Transcribe exactly everything in the data below from the line containing "Al 7.121 4.959 8.584" down to the line containing "Ga 2.697 2.132 11.005", both lines included and nothing further.

(Exercise material begins)

Relaxed structures: Ba2Se3

In Ba2Se3, every Ba atom was replaced by Ca or Sr. Each began in the structure of Ba2Se3, and the atoms and the lattice relaxed within its symmetry.

Ba2Se3 (I41md), relaxed in SOGGA (VASP):
{"group": "I4_1md", "cell": {"a": 6.005, "c": 16.681}, "sites": [["Ba", "4a", 0, 0, 0.3518], ["Ba", "4a", 0, 0, 0.7463], ["Se", "4a", 0, 0, 0.5509], ["Se", "8b", 0, 0.1997, 0.167]]}

Ba2Se3 (I41md), relaxed in LDA (Quantum ESPRESSO):
{"group": "I4_1md", "cell": {"a": 5.974, "c": 16.612}, "sites": [["Ba", "4a", 0, 0, 0.352], ["Ba", "4a", 0, 0, 0.7461], ["Se", "4a", 0, 0, 0.5509], ["Se", "8b", 0, 0.2006, 0.1669]]}

Ba2Se3 (I41md), relaxed in HISS+SOC (our DFT code):
{"group": "I4_1md", "cell": {"a": 6.198, "c": 16.793}, "sites": [["Ba", "4a", 0, 0, 0.3502], ["Ba", "4a", 0, 0, 0.7499], ["Se", "4a", 0, 0, 0.5525], ["Se", "8b", 0, 0.1909, 0.1651]]}

Ca2Se3 (I41md), relaxed in r2SCAN (our DFT code):
{"group": "I4_1md", "cell": {"a": 5.745, "c": 15.111}, "sites": [["Ca", "4a", 0, 0, 0.3496], ["Ca", "4a", 0, 0, 0.749], ["Se", "4a", 0, 0, 0.5515], ["Se", "8b", 0, 0.2083, 0.1664]]}

Ca2Se3 (I41md), relaxed in PBEsol (our DFT code):
{"group": "I4_1md", "cell": {"a": 5.61, "c": 15.074}, "sites": [["Ca", "4a", 0, 0, 0.3499], ["Ca", "4a", 0, 0, 0.7471], ["Se", "4a", 0, 0, 0.5505], ["Se", "8b", 0, 0.2156, 0.1677]]}

Ca2Se3 (I41md), relaxed in SOGGA (VASP):
{"group": "I4_1md", "cell": {"a": 5.576, "c": 15.082}, "sites": [["Ca", "4a", 0, 0, 0.3502], ["Ca", "4a", 0, 0, 0.7465], ["Se", "4a", 0, 0, 0.55], ["Se", "8b", 0, 0.2172, 0.1681]]}

Ca2Se3 (I41md), relaxed in LDA (Quantum ESPRESSO):
{"group": "I4_1md", "cell": {"a": 5.523, "c": 14.886}, "sites": [["Ca", "4a", 0, 0, 0.3503], ["Ca", "4a", 0, 0, 0.7464], ["Se", "4a", 0, 0, 0.55], ["Se", "8b", 0, 0.219, 0.1681]]}

Ca2Se3 (I41md), relaxed in HSE06 (our DFT code):
{"group": "I4_1md", "cell": {"a": 5.738, "c": 15.151}, "sites": [["Ca", "4a", 0, 0, 0.3494], ["Ca", "4a", 0, 0, 0.749], ["Se", "4a", 0, 0, 0.5513], ["Se", "8b", 0, 0.2079, 0.1666]]}

Ca2Se3 (I41md), relaxed in HISS+SOC (our DFT code):
{"group": "I4_1md", "cell": {"a": 5.752, "c": 15.102}, "sites": [["Ca", "4a", 0, 0, 0.3492], ["Ca", "4a", 0, 0, 0.7496], ["Se", "4a", 0, 0, 0.5514], ["Se", "8b", 0, 0.2059, 0.1663]]}

Sr2Se3 (I41md), relaxed in PBEsol (our DFT code):
{"group": "I4_1md", "cell": {"a": 5.832, "c": 15.891}, "sites": [["Se", "4a", 0, 0, 0.5511], ["Se", "8b", 0, 0.2067, 0.167], ["Sr", "4a", 0, 0, 0.3501], ["Sr", "4a", 0, 0, 0.7478]]}

Sr2Se3 (I41md), relaxed in SOGGA (VASP):
{"group": "I4_1md", "cell": {"a": 5.802, "c": 15.892}, "sites": [["Se", "4a", 0, 0, 0.5507], ["Se", "8b", 0, 0.2078, 0.1673], ["Sr", "4a", 0, 0, 0.3504], ["Sr", "4a", 0, 0, 0.7472]]}

Sr2Se3 (I41md), relaxed in LDA (Quantum ESPRESSO):
{"group": "I4_1md", "cell": {"a": 5.74, "c": 15.723}, "sites": [["Se", "4a", 0, 0, 0.5506], ["Se", "8b", 0, 0.2098, 0.1674], ["Sr", "4a", 0, 0, 0.3506], ["Sr", "4a", 0, 0, 0.7469]]}

Sr2Se3 (I41md), relaxed in HISS+SOC (our DFT code):
{"group": "I4_1md", "cell": {"a": 5.959, "c": 15.928}, "sites": [["Se", "4a", 0, 0, 0.5519], ["Se", "8b", 0, 0.1989, 0.1657], ["Sr", "4a", 0, 0, 0.3494], ["Sr", "4a", 0, 0, 0.7501]]}

Sr2Se3 (I41md), held on the lattice of Ba2Se3, relaxed in r2SCAN (our DFT code):
{"group": "I4_1md", "cell": {"a": 6.206, "c": 16.894}, "sites": [["Se", "4a", 0, 0, 0.5546], ["Se", "8b", 0, 0.1938, 0.1644], ["Sr", "4a", 0, 0, 0.3456], ["Sr", "4a", 0, 0, 0.754]]}

Sr2Se3 (I41md), held on the lattice of Ba2Se3, relaxed in PBEsol (our DFT code):
{"group": "I4_1md", "cell": {"a": 6.054, "c": 16.715}, "sites": [["Se", "4a", 0, 0, 0.5531], ["Se", "8b", 0, 0.1991, 0.1657], ["Sr", "4a", 0, 0, 0.3469], ["Sr", "4a", 0, 0, 0.7516]]}

Sr2Se3 (I41md), held on the lattice of Ba2Se3, relaxed in SOGGA (VASP):
{"group": "I4_1md", "cell": {"a": 6.005, "c": 16.681}, "sites": [["Se", "4a", 0, 0, 0.5523], ["Se", "8b", 0, 0.2006, 0.1662], ["Sr", "4a", 0, 0, 0.3476], ["Sr", "4a", 0, 0, 0.7505]]}

Sr2Se3 (I41md), held on the lattice of Ba2Se3, relaxed in LDA (Quantum ESPRESSO):
{"group": "I4_1md", "cell": {"a": 5.974, "c": 16.615}, "sites": [["Se", "4a", 0, 0, 0.5525], ["Se", "8b", 0, 0.2013, 0.166], ["Sr", "4a", 0, 0, 0.3474], ["Sr", "4a", 0, 0, 0.751]]}

Sr2Se3 (I41md), held on the lattice of Ba2Se3, relaxed in HSE06 (our DFT code):
{"group": "I4_1md", "cell": {"a": 6.211, "c": 16.833}, "sites": [["Se", "4a", 0, 0, 0.5548], ["Se", "8b", 0, 0.1925, 0.1642], ["Sr", "4a", 0, 0, 0.3453], ["Sr", "4a", 0, 0, 0.7544]]}

Sr2Se3 (I41md), held on the lattice of Ba2Se3, relaxed in HISS+SOC (our DFT code):
{"group": "I4_1md", "cell": {"a": 6.198, "c": 16.793}, "sites": [["Se", "4a", 0, 0, 0.5546], ["Se", "8b", 0, 0.1918, 0.1642], ["Sr", "4a", 0, 0, 0.3452], ["Sr", "4a", 0, 0, 0.7547]]}

Relaxed structures: Pnma PdGe(101) on P63/mmc SrCuAs(11-20)

2 cells of PdGe(101) on 1 of SrCuAs(11-20), with [010] along [1-100]; the film is strained by +4.4% and −0.3% in the plane and −1.8% along its normal. The learned potential PET-MAD placed the film on the substrate, for up to three pairs of terminations. DFT then relaxed up to 6 Å on each side of the interface, with the rest of the substrate held and the rest of the film rigid, and the same atoms of each slab alone.

The interface (22 As, 22 Cu, 24 Ge, 24 Pd and 22 Sr atoms), relaxed in r2SCAN+rVV10:
114
Lattice="7.3473 0 0 0 8.5123 0 0 0 48" pbc="T T F"
As 2.3 2.123 6.705
Sr 0 4.257 6.742
As 5.05 6.378 6.705
Sr 0.003 8.511 6.742
Cu 4.589 2.126 7.069
Cu 2.756 6.377 7.067
As 6.165 2.127 8.832
As 1.184 6.384 8.837
Cu 1.273 2.129 8.861
Sr 3.673 4.254 8.872
Cu 6.076 6.385 8.863
Sr 3.672 8.511 8.869
Sr 7.346 0 10.981
As 2.443 2.125 10.989
Cu 4.895 2.128 10.97
Sr 0.001 4.254 10.981
Cu 2.455 6.385 10.971
As 4.906 6.382 10.991
Sr 3.674 0 13.083
Cu 1.225 2.128 13.083
As 6.123 2.128 13.083
Sr 3.674 4.256 13.083
As 1.225 6.384 13.083
Cu 6.123 6.384 13.083
Sr 0 0 15.204
As 2.449 2.128 15.204
Cu 4.898 2.128 15.204
Sr 0 4.256 15.204
Cu 2.449 6.384 15.204
As 4.898 6.384 15.204
Sr 3.674 0 17.325
Cu 1.225 2.128 17.325
As 6.123 2.128 17.325
Sr 3.674 4.256 17.325
As 1.225 6.384 17.325
Cu 6.123 6.384 17.325
Sr 0 0 19.446
As 2.449 2.128 19.446
Cu 4.898 2.128 19.446
Sr 0 4.256 19.446
Cu 2.449 6.384 19.446
As 4.898 6.384 19.446
Sr 3.674 0 21.567
Cu 1.225 2.128 21.567
As 6.123 2.128 21.567
Sr 3.674 4.256 21.567
As 1.225 6.384 21.567
Cu 6.123 6.384 21.567
Sr 0.004 0 23.685
As 2.444 2.124 23.681
Cu 4.897 2.116 23.678
Sr 0.002 4.253 23.674
Cu 2.465 6.389 23.667
As 4.905 6.381 23.667
Cu 6.189 6.4 25.723
Sr 3.681 0.014 25.827
Cu 1.196 2.115 25.772
As 6.095 2.103 25.805
Sr 3.675 4.216 25.799
As 1.262 6.401 25.767
As 4.916 6.343 27.712
Sr 0.018 4.232 27.756
Cu 2.558 6.35 27.832
As 2.434 2.086 27.859
Sr 7.335 0.074 27.961
Cu 4.83 2.157 27.979
Ge 1.443 6.353 29.872
Ge 6.028 6.421 29.907
Ge 5.515 2.675 30.245
Ge 1.885 2.763 30.332
Pd 3.711 4.526 30.536
Pd 5.585 0.24 30.785
Pd 1.757 0.262 30.775
Pd 7.326 4.422 30.751
Pd 3.704 2.067 32.119
Pd 7.33 2.067 32.228
Ge 3.652 8.077 32.238
Pd 1.867 6.249 32.293
Pd 5.435 6.276 32.307
Ge 0.007 8.052 32.372
Ge 3.674 4.528 32.99
Ge 0 4.54 33.168
Ge 1.867 2.334 33.889
Ge 5.49 2.342 33.897
Ge 1.845 7.37 34.63
Ge 5.504 7.378 34.634
Pd 3.671 0.636 34.749
Pd 0.004 0.647 34.776
Pd 1.865 4.863 34.801
Pd 5.484 4.867 34.795
Pd 0.001 6.663 36.336
Pd 3.674 6.663 36.336
Pd 1.834 2.384 36.375
Pd 5.508 2.384 36.375
Ge 3.672 4.152 36.492
Ge 7.346 4.152 36.492
Ge 3.668 0.652 37.218
Ge 7.342 0.652 37.218
Ge 1.836 6.962 38.08
Ge 5.51 6.962 38.08
Ge 1.836 3.448 38.817
Ge 5.51 3.448 38.817
Pd 0 5.278 38.836
Pd 3.674 5.278 38.836
Pd 1.831 0.919 38.935
Pd 5.505 0.919 38.935
Pd 3.673 2.767 40.332
Pd 7.346 2.767 40.332
Pd 1.84 6.929 40.505
Pd 5.514 6.929 40.505
Ge 0.002 0.222 40.692
Ge 3.675 0.222 40.692
Ge -0.001 5.177 41.29
Ge 3.673 5.177 41.29

The strained slab of Pnma PdGe(101) alone (24 Ge and 24 Pd atoms), relaxed in r2SCAN+rVV10:
48
Lattice="7.3473 0 0 0 8.5123 0 0 0 25.6" pbc="T T F"
Ge 2.401 6.48 7.049
Ge 7.084 6.891 7.3
Ge 1.821 2.668 7.649
Ge 5.539 2.904 7.762
Pd 3.509 4.436 7.929
Pd 0.136 4.506 7.937
Pd 1.732 0.221 8.013
Pd 5.677 0.365 8.072
Pd 3.725 2.01 9.422
Pd 0.06 2.107 9.507
Pd 5.579 6.306 9.485
Ge 3.73 8.047 9.467
Pd 1.835 6.287 9.557
Ge 0.038 8.12 9.755
Ge 3.687 4.605 10.316
Ge 7.338 4.564 10.352
Ge 1.917 2.361 11.18
Ge 5.515 2.357 11.186
Ge 1.864 7.376 11.912
Ge 5.502 7.369 11.879
Pd 3.69 0.633 12.039
Pd 0.011 0.659 12.069
Pd 1.851 4.859 12.053
Pd 5.503 4.873 12.053
Pd 0.011 6.666 13.616
Pd 3.684 6.666 13.616
Pd 1.844 2.387 13.655
Pd 5.518 2.387 13.655
Ge 0.009 4.155 13.772
Ge 3.682 4.155 13.772
Ge 0.005 0.655 14.498
Ge 3.678 0.655 14.498
Ge 1.846 6.965 15.36
Ge 5.52 6.965 15.36
Ge 1.846 3.452 16.097
Ge 5.52 3.452 16.097
Pd 0.01 5.281 16.116
Pd 3.684 5.281 16.116
Pd 1.842 0.922 16.215
Pd 5.515 0.922 16.215
Pd 0.009 2.771 17.612
Pd 3.683 2.771 17.612
Pd 1.85 6.932 17.785
Pd 5.524 6.932 17.785
Ge 0.012 0.225 17.972
Ge 3.685 0.225 17.972
Ge 0.009 5.181 18.57
Ge 3.683 5.181 18.57

The interface (22 As, 22 Cu, 24 Ge, 24 Pd and 22 Sr atoms), relaxed in r2SCAN+rVV10:
114
Lattice="7.3473 0 0 0 8.5123 0 0 0 48" pbc="T T F"
As 2.3 2.123 6.908
Sr 0 4.257 6.945
As 5.05 6.378 6.909
Sr 0.003 8.511 6.946
Cu 4.589 2.126 7.272
Cu 2.756 6.377 7.271
As 6.165 2.127 9.035
As 1.184 6.384 9.041
Cu 1.273 2.129 9.065
Sr 3.673 4.254 9.075
Cu 6.076 6.385 9.067
Sr 3.672 8.511 9.072
Sr 7.346 0 11.184
As 2.443 2.125 11.193
Cu 4.895 2.128 11.173
Sr 0.001 4.254 11.185
Cu 2.455 6.385 11.175
As 4.906 6.382 11.194
Sr 3.674 0 13.287
Cu 1.225 2.128 13.287
As 6.123 2.128 13.287
Sr 3.674 4.256 13.287
As 1.225 6.384 13.287
Cu 6.123 6.384 13.287
Sr 0 0 15.407
As 2.449 2.128 15.407
Cu 4.898 2.128 15.407
Sr 0 4.256 15.407
Cu 2.449 6.384 15.407
As 4.898 6.384 15.407
Sr 3.674 0 17.529
Cu 1.225 2.128 17.529
As 6.123 2.128 17.529
Sr 3.674 4.256 17.529
As 1.225 6.384 17.529
Cu 6.123 6.384 17.529
Sr 0 0 19.649
As 2.449 2.128 19.649
Cu 4.898 2.128 19.649
Sr 0 4.256 19.649
Cu 2.449 6.384 19.649
As 4.898 6.384 19.649
Sr 3.674 0 21.77
Cu 1.225 2.128 21.77
As 6.123 2.128 21.77
Sr 3.674 4.256 21.77
As 1.225 6.384 21.77
Cu 6.123 6.384 21.77
As 2.452 2.122 23.85
Cu 4.881 2.119 23.856
Sr 0.002 4.245 23.893
Cu 2.444 6.368 23.903
As 4.901 6.376 23.883
Sr 0.002 8.494 23.887
Cu 1.171 2.12 25.89
As 6.108 2.111 25.932
Sr 3.675 4.25 26.002
Cu 6.181 6.318 25.961
Sr 3.669 8.483 26.006
As 1.24 6.339 26.056
As 2.457 2.17 27.867
Sr 0.063 0.066 27.988
Cu 4.796 2.066 27.993
As 4.896 6.364 27.961
Sr 7.306 4.069 28.194
Cu 2.418 6.305 28.243
Pd 2.052 1.857 30.3
Pd 3.97 6.118 30.327
Pd 0.299 6.231 30.346
Pd 5.721 1.882 30.356
Ge 2.152 7.902 30.396
Ge 5.725 7.927 30.46
Ge 2.074 4.399 30.916
Ge 5.72 4.348 31.018
Ge 0.231 2.205 31.936
Ge 3.883 2.216 31.963
Ge 3.9 7.209 32.635
Ge 0.186 7.223 32.68
Pd 2.049 0.473 32.796
Pd 0.232 4.705 32.799
Pd 3.879 4.707 32.799
Pd 5.7 0.489 32.858
Pd 0.218 2.202 34.414
Pd 3.877 2.214 34.431
Pd 2.05 6.481 34.361
Pd 5.721 6.479 34.386
Ge 2.045 3.984 34.533
Ge 5.728 3.981 34.514
Ge 2.046 0.487 35.255
Ge 5.719 0.487 35.255
Ge 0.211 6.802 36.114
Ge 3.885 6.802 36.114
Ge 0.21 3.305 36.837
Ge 3.884 3.305 36.837
Pd 2.048 5.093 36.932
Pd 5.721 5.093 36.932
Pd 0.209 0.801 36.983
Pd 3.883 0.801 36.983
Pd 2.048 2.607 38.509
Pd 5.722 2.607 38.509
Pd 0.212 6.86 38.55
Pd 3.885 6.86 38.55
Ge 2.048 0.062 38.734
Ge 5.722 0.062 38.734
Ge 2.047 5.049 39.417
Ge 5.721 5.049 39.417
Ge 0.212 2.85 40.413
Ge 3.886 2.85 40.413
Pd 2.043 1.065 40.938
Pd 5.717 1.065 40.938
Pd 0.21 5.338 40.959
Pd 3.884 5.338 40.959
Ge 0.207 7.847 41.084
Ge 3.881 7.847 41.084

The strained slab of Pnma PdGe(101) alone (24 Ge and 24 Pd atoms), relaxed in r2SCAN+rVV10:
48
Lattice="7.3473 0 0 0 8.5123 0 0 0 24" pbc="T T F"
Pd 0.223 6.254 6.748
Pd 3.893 6.254 6.749
Ge 2.058 7.954 6.675
Ge 5.731 7.952 6.677
Pd 2.058 1.94 6.751
Pd 5.731 1.94 6.753
Ge 2.057 4.449 7.333
Ge 5.732 4.454 7.331
Ge 0.221 2.256 8.304
Ge 3.895 2.255 8.305
Ge 0.22 7.226 9.014
Ge 3.894 7.226 9.014
Pd 2.057 0.446 9.179
Pd 5.73 0.445 9.179
Pd 0.22 4.719 9.192
Pd 3.895 4.718 9.192
Pd 2.058 6.476 10.741
Pd 5.731 6.476 10.741
Pd 0.22 2.172 10.781
Pd 3.893 2.172 10.781
Ge 2.057 3.962 10.897
Ge 5.731 3.962 10.898
Ge 2.055 0.475 11.61
Ge 5.729 0.475 11.61
Ge 0.221 6.79 12.469
Ge 3.895 6.79 12.469
Ge 0.22 3.294 13.192
Ge 3.894 3.294 13.192
Pd 0.219 0.789 13.338
Pd 3.892 0.789 13.338
Pd 2.057 5.082 13.287
Pd 5.731 5.082 13.287
Pd 2.057 2.595 14.865
Pd 5.731 2.595 14.865
Pd 0.221 6.848 14.905
Pd 3.895 6.848 14.905
Ge 2.058 0.05 15.089
Ge 5.731 0.05 15.089
Ge 2.057 5.038 15.773
Ge 5.731 5.038 15.773
Ge 0.222 2.839 16.768
Ge 3.895 2.839 16.768
Pd 2.053 1.054 17.293
Pd 5.726 1.054 17.293
Pd 0.22 5.327 17.314
Pd 3.893 5.327 17.314
Ge 0.217 7.836 17.439
Ge 3.891 7.836 17.439

Relaxed structures: Ca2GaAl2

Films of Ca2GaAl2 with (010) faces were cut to different thicknesses. Each has the bulk's composition, and bare surfaces. Indices refer to the conventional cell of the ordered crystal (C2/m). The in-plane lattice was held at the bulk's, and all atoms relaxed.

The (010) surface of Ca2GaAl2 (C2/m), 4.5 Å film, relaxed in r2SCAN:
20
Lattice="11.0877 0.0038 0 -5.0425 9.7089 0 0 0 15.2266" pbc="T T F"
Al 5.1 1.257 6.181
Ca 4.796 4.57 6.243
Ca 1.249 5.143 6.243
Al 0.946 8.455 6.181
Ca 8.189 2.385 6.382
Ca -2.144 7.328 6.382
Ga 2.762 2.308 6.743
Ga 3.283 7.405 6.743
Al 1.276 0.148 7.11
Al 4.769 9.565 7.11
Al 7.29 4.711 8.117
Al -1.245 5.002 8.117
Ga 5.804 2.551 8.484
Ga 0.241 7.162 8.484
Ca 0.377 2.474 8.845
Ca 5.668 7.239 8.845
Ca 3.77 0.288 8.984
Al 3.467 3.601 9.045
Al 2.578 6.112 9.045
Ca 2.275 9.424 8.984

The (010) surface of Ca2GaAl2 (C2/m), 4.5 Å film, relaxed in PBEsol:
20
Lattice="10.9539 0 0 -4.9849 9.6369 0 0 0 15.2266" pbc="T T F"
Al 5.047 1.255 6.182
Al 0.922 8.382 6.182
Ca 4.749 4.554 6.262
Ca 1.22 5.083 6.262
Ca 8.114 2.42 6.403
Ca -2.145 7.217 6.403
Ga 2.723 2.313 6.74
Ga 3.246 7.324 6.74
Al 1.283 0.139 7.063
Al 4.686 9.498 7.063
Al 7.178 4.68 8.164
Al -1.209 4.957 8.164
Ga 5.739 2.506 8.486
Ga 0.23 7.131 8.486
Ca 0.347 2.399 8.824
Ca 5.622 7.238 8.824
Ca 3.713 0.264 8.965
Al 3.414 3.564 9.045
Al 2.555 6.073 9.045
Ca 2.256 9.373 8.965

The (010) surface of Ca2GaAl2 (C2/m), 6.7 Å film, relaxed in r2SCAN:
30
Lattice="11.0877 0.0038 0 -5.0425 9.7089 0 0 0 17.4531" pbc="T T F"
Al 5.311 1.421 6.385
Ca 4.855 4.693 6.426
Ca 1.19 5.02 6.426
Al 0.735 8.291 6.385
Ga 2.783 2.218 6.458
Ga 3.262 7.495 6.458
Ca 8.283 2.868 6.586
Ca -2.237 6.845 6.586
Al 1.342 0.05 6.694
Al 4.703 9.663 6.694
Ca 3.748 0.061 8.727
Ca 0.209 2.038 8.727
Ga 5.794 2.677 8.727
Al 3.156 3.448 8.727
Al -1.165 4.767 8.727
Al 7.21 4.945 8.727
Al 2.889 6.265 8.727
Ga 0.251 7.035 8.727
Ca 5.837 7.675 8.727
Ca 2.297 9.652 8.727
Al 1.342 0.05 10.759
Al 4.703 9.663 10.759
Ca 8.283 2.868 10.867
Ca -2.237 6.845 10.867
Ga 2.783 2.218 10.995
Ca 4.855 4.693 11.027
Ca 1.19 5.02 11.027
Ga 3.262 7.495 10.995
Al 5.311 1.421 11.068
Al 0.735 8.291 11.068

The (010) surface of Ca2GaAl2 (C2/m), 6.7 Å film, relaxed in PBEsol:
30
Lattice="10.9539 0 0 -4.9849 9.6369 0 0 0 17.4531" pbc="T T F"
Al 5.264 1.403 6.392
Ga 2.752 2.222 6.444
Ca 4.804 4.663 6.443
Ca 1.165 4.974 6.443
Ga 3.217 7.415 6.444
Al 0.705 8.234 6.392
Ca 8.201 2.851 6.604
Ca -2.232 6.785 6.604
Al 1.344 0.049 6.714
Al 4.625 9.587 6.714
Ca 3.707 0.053 8.727
Ca 0.196 2.012 8.727
Ga 5.713 2.649 8.727
Al 3.092 3.429 8.727
Al -1.139 4.735 8.727
Al 7.108 4.902 8.727
Al 2.877 6.208 8.727
Ga 0.256 6.988 8.727
Ca 5.773 7.625 8.727
Ca 2.262 9.584 8.727
Al 1.344 0.049 10.74
Al 4.625 9.587 10.74
Ca 8.201 2.851 10.85
Ca -2.232 6.785 10.85
Ga 2.752 2.222 11.009
Ca 4.804 4.663 11.01
Ca 1.165 4.974 11.01
Ga 3.217 7.415 11.009
Al 5.264 1.403 11.061
Al 0.705 8.234 11.061

The (010) surface of Ca2GaAl2 (C2/m), 8.9 Å film, relaxed in r2SCAN:
40
Lattice="11.0877 0.0038 0 -5.0425 9.7089 0 0 0 19.6797" pbc="T T F"
Al 1.29 0.172 6.313
Al 4.755 9.541 6.313
Al 5.298 1.376 6.41
Ca 4.848 4.715 6.44
Ca 1.197 4.998 6.44
Al 0.747 8.337 6.41
Ga 2.797 2.229 6.461
Ca 8.317 2.791 6.504
Ca -2.271 6.921 6.504
Ga 3.248 7.483 6.461
Al -1.182 4.704 8.547
Al 7.227 5.008 8.547
Ca 3.607 0.055 8.746
Ga 5.856 2.721 8.672
Ga 0.189 6.992 8.672
Ca 2.438 9.658 8.746
Ca 0.257 1.839 8.751
Al 3.197 3.405 8.758
Al 2.849 6.308 8.758
Ca 5.788 7.874 8.751
Al 5.37 1.454 10.922
Ca 8.309 3.02 10.929
Ca 4.959 4.804 10.934
Ca 1.086 4.909 10.934
Ca -2.264 6.693 10.929
Al 0.675 8.259 10.922
Ga 2.71 2.137 11.008
Ga 3.335 7.575 11.008
Al 9.748 0.154 11.132
Al -3.703 9.559 11.132
Ca 3.718 0.144 13.239
Ca 0.25 2.067 13.175
Ga 5.769 2.629 13.218
Ga 0.276 7.084 13.218
Ca 5.795 7.646 13.175
Ca 2.327 9.569 13.239
Al 3.269 3.483 13.27
Al 2.776 6.23 13.27
Al 7.277 4.686 13.367
Al -1.231 5.027 13.367

The (010) surface of Ca2GaAl2 (C2/m), 8.9 Å film, relaxed in PBEsol:
40
Lattice="10.9539 0 0 -4.9849 9.6369 0 0 0 19.6797" pbc="T T F"
Al 1.311 0.123 6.389
Al 5.257 1.361 6.412
Al 0.712 8.276 6.412
Al 4.658 9.514 6.389
Ga 2.759 2.241 6.459
Ca 8.225 2.795 6.538
Ca 4.793 4.67 6.456
Ca 1.176 4.967 6.456
Ca -2.256 6.842 6.538
Ga 3.21 7.396 6.459
Al -1.152 4.677 8.584
Al 7.121 4.959 8.584
Ca 3.572 0.054 8.741
Ca 0.24 1.831 8.743
Ga 5.765 2.687 8.674
Ga 0.204 6.95 8.674
Ca 5.729 7.806 8.743
Ca 2.397 9.583 8.741
Al 3.122 3.409 8.76
Al 2.847 6.228 8.76
Al 5.34 1.409 10.919
Ca 8.222 2.988 10.936
Ca 4.889 4.764 10.939
Ca 1.08 4.873 10.939
Ca -2.253 6.649 10.936
Al 0.629 8.228 10.919
Ga 2.697 2.132 11.005
Ga 3.272 7.505 11.005
Al 9.613 0.141 11.095
Al -3.644 9.496 11.095
Ca 0.237 2.024 13.141
Ca 5.732 7.613 13.141
Ca 3.668 0.148 13.224
Ga 5.703 2.578 13.221
Ga 0.266 7.059 13.221
Ca 2.301 9.489 13.224
Al 3.205 3.458 13.268
Al 7.15 4.696 13.291
Al -1.181 4.941 13.291
Al 2.764 6.179 13.268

(Exercise material ends)

» **Solution for this problem**
Al 7.121 4.959 8.584
Ca 3.572 0.054 8.741
Ca 0.24 1.831 8.743
Ga 5.765 2.687 8.674
Ga 0.204 6.95 8.674
Ca 5.729 7.806 8.743
Ca 2.397 9.583 8.741
Al 3.122 3.409 8.76
Al 2.847 6.228 8.76
Al 5.34 1.409 10.919
Ca 8.222 2.988 10.936
Ca 4.889 4.764 10.939
Ca 1.08 4.873 10.939
Ca -2.253 6.649 10.936
Al 0.629 8.228 10.919
Ga 2.697 2.132 11.005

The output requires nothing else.